Google is a modern phrase, despite the company initially claiming this coinage risked tarnishing its brand. The verb describes an action so basic, yet so new to modern human life, that it warranted a whole new moniker. Alternatively, Google ‘corporate growth’, and you’ll find results filled with maleficence and malfeasance. Corporate growth is now too often aligned solely with money, says Naomi Klein: “When the profit motive is primary, human needs are left behind.” The Alphabet restructuring seems an attempt to segregate a basic human need from other, potentially more profitable corporate interests.

As a public entity, Google is allowed to be free, and free from spying. Yet as a private entity, it can also take social risks: Google rotates its banner to recognise real-world, often counter-cultural people/achievements ignored by traditional media.

There is a modern space for Google’s transition, given contemporary suspicions over private interests usurping public goods. These examples surfaced earlier in environmentalism, but the ethos of the discussion equally weighs in on net neutrality, and here Google will need to take a firmer and more transparent stance. In effect, Google is a privately traded, public entity. This recent restructuring potentially renders that public entity to be more accessible and focused just on Googling.

------------------------------------

**Problem description**
Use the passage on Google and its restructuring to answer these questions.
(a) What did the company initially claim that the coinage "Google" risked doing?
(b) What does Google rotate to recognise people and achievements ignored by traditional media?
(c) In what discussion does the passage say Google will need to take a firmer and more transparent stance?

**Provided material**
------------------------------------

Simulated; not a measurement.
{"formula": "NaFe(SO4)F", "space_group": "C2/c", "property": "orbital make-up of the electronic states", "method": {"name": "r²SCAN+U (U = 2.5 eV on Fe), with Löwdin's projections of the states", "program": "our DFT code", "known_error": "In our tests on eleven compounds of Cr to Ni, VASP's U, which acts on other orbitals than our DFT code's, gave the d states 1 to 9 points more of the valence edge, in one made the lowest empty state another band's, and moved the d states' centre up by up to 0.4 eV and the anion's p down by up to 0.6 in the five where those were compared, while another choice of orbitals often changes a share by 10 to 60% of itself."}, "notes": ["Our DFT code projects the states on free atoms' orbitals, made orthogonal by Löwdin's method, and our own script averages over energy, so counts and shares are approximate.", "A shell's centre is the mean energy of the middle 80% of its filled states, over all its element's atoms, and its marks are the means around their 10% and 90% points. Its count includes its share of the bonds, so a formally empty shell has one too.", "What a shell has below the lowest energy that is counted, as in the 2s bands of N, O and F, is left out, so its count can be short.", "Energies are from the valence-band top, and states are counted down to −12 eV. A shell may have gaps between its marks, so its centre is a mean and needn't be a level. Weight in a distant band can pull a mark far out, and the centre too.", "The U lowers the filled states of the shell that it acts on and raises the empty ones, so these figures depend on its size.", "The shares of the highest filled and the lowest empty state are means over any states that are degenerate with them. Those within 0.3 eV can differ, since a flatter band nearby can outweigh that state.", "The rest of the states lies in shells that aren't named, such as most elements' outer s, or in no orbital, as between the atoms. Most metals' empty p shells aren't projected on, so their neighbours' counts and shares take in part of that weight.", "The remaining notes are on the crystal's structure and ground state.", "In our tests on oxides, the gap in r²SCAN with a U missed measured ones by 0.5 eV on average, and was about as often too wide as too narrow.", "r²SCAN+U can choose the wrong magnetic order, or give one to a crystal that really has none."], "caution": "The crystal's structure or ground state is in some doubt; see the notes after the results.", "structure": {"cell": {"a": 6.648, "b": 8.714, "c": 7.199, "beta": 113.34}, "sites": [["Na", "4e", 0, 0.3389, 0.25], ["Fe", "4a", 0, 0, 0], ["S", "4e", 0, 0.6814, 0.25], ["O", "8f", 0.1107, 0.2208, 0.6495], ["O", "8f", 0.1615, 0.419, 0.9031], ["F", "4e", 0, 0.0881, 0.25]], "relaxed_in": "r²SCAN+U (U = 2.5 eV on Fe)", "starting_structure": "a calculated one from the Materials Project"}, "values": {"filled_shells": {"Fe 3d": {"electrons_per_atom": 6.2, "centre_eV": -3.15, "lower_mark_eV": -6.5, "upper_mark_eV": -0.3}, "S 3p": {"electrons_per_atom": 1.2, "centre_eV": -7.94, "lower_mark_eV": -8.5, "upper_mark_eV": -5.2}, "O 2p": {"electrons_per_atom": 5.0, "centre_eV": -4.65, "lower_mark_eV": -8.6, "upper_mark_eV": -2.1}, "F 2p": {"electrons_per_atom": 5.7, "centre_eV": -5.34, "lower_mark_eV": -7.0, "upper_mark_eV": -3.3}}, "shares_within_0.3_eV_of_the_valence_band_top_percent": {"Fe 3d": 91, "O 2p": 8, "the rest": 1}, "shares_within_0.3_eV_of_the_conduction_band_bottom_percent": {"Fe 3d": 95, "F 2p": 2, "O 2p": 1, "the rest": 2}, "shares_of_the_highest_filled_state_percent": {"Fe 3d": 89, "O 2p": 9, "F 2p": 1, "the rest": 1}, "shares_of_the_lowest_empty_state_percent": {"Fe 3d": 94, "F 2p": 2, "S 3p": 1, "O 2p": 1, "the rest": 3}}, "ground_state": {"method": "r²SCAN+U", "program": "our DFT code", "energy_above_hull_meV_per_atom": 0, "magnetic_order": "antiferromagnetic"}, "notes_on_the_results": {"notes": ["The remaining notes are on the crystal's structure and ground state.", "The electrons with a U may settle in several states, and this is the lowest that a search found in this cell."]}, "run_times": {"this_property": ["Our DFT code, r²SCAN+U single point with density of states (32 atoms, 48 k-points, 567-point k-mesh for the density of states, spin-polarised): 1.9 min on 16 vCPUs (AMD EPYC)."]}}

------------------------------------

**Response box**
(a) It claimed the coinage risked tarnishing its brand.
(b) It rotates its banner.
(c) It will need to do so on net neutrality.